Fake ID to Law Enforcement Charge – Routine Occurrence in State College


When mentioning False Identification to Law Enforcement, I am not meaning the routine situation in Centre County involving an underage person possessing a fake ID that is being used to buy alcohol. While such offenses are routinely filed by  the State College police as Penn State students and their friends try to use the fake IDs to enter a bar, I am actually referring to an offense that is based upon a person lying to police about their identity.

Aside from the possession of a fake ID card cases, the State College police are also often faced with underage drinking suspects that lie about their name or date of birth. A routine situation involves a State College officer that stops an underage drinker, requests identification, and, after the underage suspect states that he doesn’t have a license, the underager then provides an incorrect name and incorrect date of birth. The underage suspect hopes that they can provide the officer with a date of birth that makes them over 21 so that the officer will simply let them go. The problem is that the officer attempts to verify the information by contacting dispatch, and, after the info is not confirmed, the officer knows that his underage suspect is lying. At that point, the officer is supposed to inform the suspect that he is the subject of a police investigation and that the continuation of providing false identifying information is a crime. The offense of False Identification to Law Enforcement is a misdemeanor offense.

Fake ID To Law Enforcement Charge Requires Proper Notice

The False Identification to Law Enforcement charge requires the officer to either be in uniform or identify himself as an officer, and the officer must inform the suspect that he is the subject of an official investigation for a violation of the law. A few years ago, I had a case in which I represented a student charged by Penn State police with False Identification to Law Enforcement. In the case, the underage client passed out in a Penn State dorm, was awoken by the police, and was then transported to the emergency room for observation. First thing the next morning, two Penn State officers went to the ER, confronted the underage  client, and told him that he could not leave until he identified himself. The client lied about his name, and the officer then told him that he could get into more trouble if he didn’t provide correct identifying information.

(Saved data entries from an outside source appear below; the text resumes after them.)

Computed values

MACE-MPA-0 (machine-learned potential) gives monoclinic Cs₂SrZn₂S₄ (C2/m) a V/N of 29 Å³/atom.
r2SCAN predicts that MgCu2SiTe3S (Pc) has an energy of mixing ΔE_mix (reference states: MgCu₂SiS₄ and MgCu₂SiTe₄, both in space group Pmn21) of 29.41 meV per atom.
GFN1-xTB (tight binding) predicts that Ge at a substitutional site in rhombohedral graphite (carbon) (R-3m) (1 in 64) has a calculated energy gap between occupied and unoccupied states of 0.097 eV.
HSE06 gives Ba2CuO3 (Immm) an electronic density of states near the Fermi level (within about 0.4 eV) of 0.090 states/eV per atom.
LAK predicts that scheelite-type calcium molybdate (I4₁/a) has a calculated band-gap energy of 3.8 eV. Experimentally, it has a band gap of 4.5 eV (tetragonal scheelite, single crystal, optical absorption).
GAM predicts that a sheet of Sn2PtS6 (C2/m) (1 layer) has a conduction-band effective mass of 0.79 m0.
HSE06 gives Mg on the In site in tetragonal Ca₂Zn₂In (P4/mbm) (1 in 6) an electronic density of states near the Fermi level (within about 0.4 eV) of 0.489 states/eV per atom.
WC gives Lu on the Sr site in monoclinic double perovskite Sr₂CaMoO₆ (1 in 8) (remark: doubtful) a cell spin magnetic moment of 0.184 μB and a maximum local spin moment of 0.055 μB.
optPBE-vdW gives a neutral Si vacancy (site 3 of 3) in trigonal CoSi₄ (P3₁21) (30-atom cell) (remark: doubtful: the average over energy may be far from the value at the Fermi level itself, and can even change the other way) an electronic density of states near the Fermi level (within about 0.4 eV) of 0.294 states/eV per atom.
r2SCAN+rVV10 predicts that the (010) surface of La3FeAu (C2/m) (3.8 Å film) has an electronic density of states near the Fermi level (within about 0.2 eV) of 0.780 states/eV per atom, a spin polarization around the Fermi energy of 0.62 % and a maximum local spin moment of 0.133 μB.
PET-OMat-S (machine-learned potential) gives Br on the Te site in rhombohedral Sc₂AsTe (R-3m) (1 in 7) a substitution energy E_sub of 0.1 eV.
LDA gives O on the F site in trigonal AgTlGeF₆ (P312) (16.7% O) a cell spin magnetic moment of 1 μB and a maximum local spin moment of 0.420 μB.
PET-OMat-S (machine-learned potential) gives trigonal TaCo₂NiSi₅ (11-20) (P3m1) (5.7 Å film) a surface formation energy of 1.8 J m⁻².
r2SCAN predicts that W substituting for Ti in L12 TiPd3 (Pm-3m) (1 in 8) has a substitution energy E_sub of 3.6 eV.
HSE06 predicts that tetragonal MoCu₄ (110) (I4/mmm) (5.4 Å film) has an electronic density of states near the Fermi level (within about 0.2 eV) of 0.495 states/eV per atom.
PBEsol gives Zn substituting for In in Fe7InN2 (Fm-3m) (1 in 4) an electronic density of states near the Fermi level (within about 0.4 eV) of 1.117 states/eV per atom, a spin polarization around the Fermi energy of -26.36 % and a maximum local spin moment of 3.030 μB.
MS-B86bl gives Al on the Sn site in orthorhombic Pd₂Sn (Pnma) (1 in 8) (remark: doubtful: it includes the strain energy of another functional's geometry) a substitution energy E_sub of -0.9 eV.
r2SCAN gives neutral interstitial Sn in cubic Cs₂SnHgBr₆ (Fm-3m) (40-atom cell) (remark: doubtful: the moment doesn't fit the electron count, so bands are partly filled on this k-mesh) a cell spin magnetic moment of 1 μB and a maximum local spin moment of 0.434 μB.
r2SCAN+D3(BJ) gives fergusonite lutetium niobate (C2/c) (remark: doubtful: it includes the strain energy of another functional's geometry) a ΔEf of -3.5 eV/atom.
mBEEF gives triclinic SrMo₃W₃S₈ (P1) (remark: doubtful: it includes the strain energy of another functional's geometry) a ΔEf of -0.8 eV/atom.
PBEsol+SOC predicts that TaNbMnRu3 (I4/mmm) has a magnetic moment per atom of 0.7 μB/atom.
PBEsol gives AcLaTl2Te2Se2 (P2/m) a calculated band-gap energy of 1.1 eV.
HISS gives Zr on the Ta site (next to 4 Ge and 1 Si) in tetragonal ordered TaVGe₀.₅Si₀.₅ (P4mm) (1 in 8) an electronic density of states near the Fermi level (within about 0.4 eV) of 0.306 states/eV per atom.
r2SCAN+rVV10+SOC predicts that Pb on the Cu site in monoclinic ScCuSnS₃ (P2₁/m) (1 in 6) (remark: doubtful: it includes the strain energy of another functional's geometry) has a substitution energy E_sub of 2.0 eV.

After the client failed to provide his correct information, the Penn State police filed a misdemeanor offense of False Identification to Law Enforcement with the State College Court.

I filed a Motion to Dismiss the False Identification to Law Enforcement charge with the Centre County Court and argued that the officer had failed to inform my client that he was the subject of an official police investigation. My argument was that the officer had failed to fulfill his duty to inform as required by the False Identification to Law Enforcement law, so the charge must be dismissed. The Centre County judge agreed and dismissed the charge.

While I was able to obtain a favorable result for this client, I do not recommend lying to the police, but I also do not recommend talking to the police unless you have talked to an experienced State College criminal defense attorney first. Remember, anything that you say to the police can and will be used against you.